Friday, March 12, 2010

Locations

Creating locations in the AT is fairly straightforward, especially for simple numeric ranges. AT's batch location creation tool is very handy here. Creating more complex locations, especially those with alphanumeric components, however, cannot be done in the AT. This was unfortunate for us because although the vast majority of our material is stored offsite, the number of distinct onsite locations we have is still close to 3000 given the unique combination of rooms, ranges, sections, and shelves. Rather than try to generate these manually in the AT, I chose to create them in Excel and then paste directly into the AT tables. Here's how I did it.

First (after having surveyed all of our locations to come up with room numbers, ranges, sections, and shelves), I opened the LocationsTable in Navicat and copied the last record into Excel. [note: we had entered in some locations already.] I then used this record to structure and format subsequent location entries and assign sequential locationIds. Excel's fill-in feature is extremely helpful here, especially for alphanumeric data. Simply typing in 1A1, for example, and then dragging the fill-in cross-hairs to the appropriate point, allows you to quickly generate values 1A1, 1A2,...1AX. Once finished adding in all your data, your spreadsheet should look like this: sample (.xls).

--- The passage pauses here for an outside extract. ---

Computed values

gas-phase reaction SiH2Cl2 → SiCl2 + H2 by transition-state theory on ωB97M-V//PBE0-D3(BJ) (remark: not checked against measurements) => common logarithm of the unimolecular rate coefficient in the high-pressure limit (s⁻¹), 200 °C -20.5, common logarithm of the unimolecular rate coefficient in the high-pressure limit (s⁻¹), 300 °C -14.5, common logarithm of the unimolecular rate coefficient in the high-pressure limit (s⁻¹), 400 °C -10.3
clean monoclinic HfO2(-111), ordered monolayer of the thiol C6H6S (R-SH → RS* + H*, R = phenyl, H* on a surface anion), 4.58 molecules per nm², 2 per cell by r²SCAN+rVV10 on rev-vdW-DF2 geometries (remark: this kind of calculation missed its lab check; such changes were mostly too negative; protons moved, so the layer isn't quite the equation's product) => work function shift ΔΦ on coating (vacuum-level step, excluding band bending) -1.13 eV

Simulation summary

PBEsol gives anti-ThCr2Si2-type Gd2BiO2 a room-temperature resistivity of 54.0 μΩ-cm.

The final step is to paste the records into the LocationTable via Navicat. [note: as I explain in my post on creators, you need to make sure you are the only one using the AT when pasting in data or looking up ids. Again, this is to prevent overlap or duplication of work.] Once finished, check your work in the Locations module (Tools > Locations), making sure you can create additional (i.e. test) locations.

Thursday, March 11, 2010

AT Issues: Creators

Another pesky problem we've encountered with the AT EAD import process is that finding aids not encoded with a <corpname/> or <persname/> or <famname/> in <origination label="creator"/> do not get names created with the assigned function of creator in resource records. Unfortunately for us, this amounted to the vast majority of our finding aids, some 1600+ records. Rather than fix these one at a time in the AT, we came up with the following workaround.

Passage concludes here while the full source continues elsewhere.